— Task goal —
A single number is the answer: how many lines of the entries contain the word "work"?

Records from a data source
First-principles data

| crystal | space group | method | result |
|---|---|---|---|
| Ca2Ni7P4 | #31 | DFT (r2SCAN) | C44 58.7 GPa; C55 87.4 GPa; C66 73.5 GPa |
| Nb3Zr | #71 | DFT (r2SCAN) | C11 216 GPa; C12 118 GPa; C13 104 GPa; C22 178 GPa; C23 129 GPa; C33 206 GPa |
Computed values

MgAl2Se4 (I-4) | HSE06 | computed least direct gap 3.78 eV
rubidium hexafluorobismuthate (R-3) | r²SCAN+rVV10 | magnetic moment 0.00 μB per atom
Ga-doped Si (10^19.8 cm⁻³) grown at 650 °C | VASP (PBEsol with hybrid band edges) (remark: in holes, at the solubility limit) | log10 of the doping limit per cm³ 18.63
copper alloyed with 0.22% zirconium and having 60 nm grains with Σ5(310) boundaries | Our DFT code (PBE) with saddles | activation energy of the metal in the covered boundary 1.35 eV | solute left in the grains 0.029 at% | segregation energy -1.63 eV | log10 of the lifetime in hours 6.33
AcNiGe2 (Cmcm), (110)-oriented surface | RPBE | adsorption energy of O by RPBE -1.41 eV
CsLiS (P4/nmm) | HSE06 | computed band gap 3.46 eV
sodium zirconium chloride (R-3) | HSE06 | computed band gap 4.90 eV
Ir3PtB (P-3m1), (0001)-oriented surface | r2SCAN | work function 5.63 eV
Sr3AlP3 (Cmce) | r2SCAN | magnetic moment 0.00 μB per atom
beta-MoGe2 (I4/mmm), (110) surface | PBE | surface energy 1.67 J/m²
LiBaHTe (P3m1) | r²SCAN+rVV10 | volume 23.4 Å³ per atom
CsRh2Si2 (I4/mmm), (001) surface | PBE | work function 1.18 eV
YIr3B2 (P6/mmm) | PBEsol | volume 13.2 Å³ per atom; vs measured: YIr3B2 (C2/m): volume = 13.18 Å³/atom (diffraction)
alpha-Pb3V2O8 (C2) | r2SCAN | volume 15.3 Å³ per atom; vs measured: Pb3V2O8 (R-3m): volume = 16.27 Å³/atom (diffraction)
rubidium tin tribromide (Pna2_1) | r²SCAN+rVV10 | formation energy -1.31 eV per atom
sulvanite-type Cu3TaSe4 (P-43m) | r2SCAN | electronic permittivity by r2SCAN 6.58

— Exercise answer —
2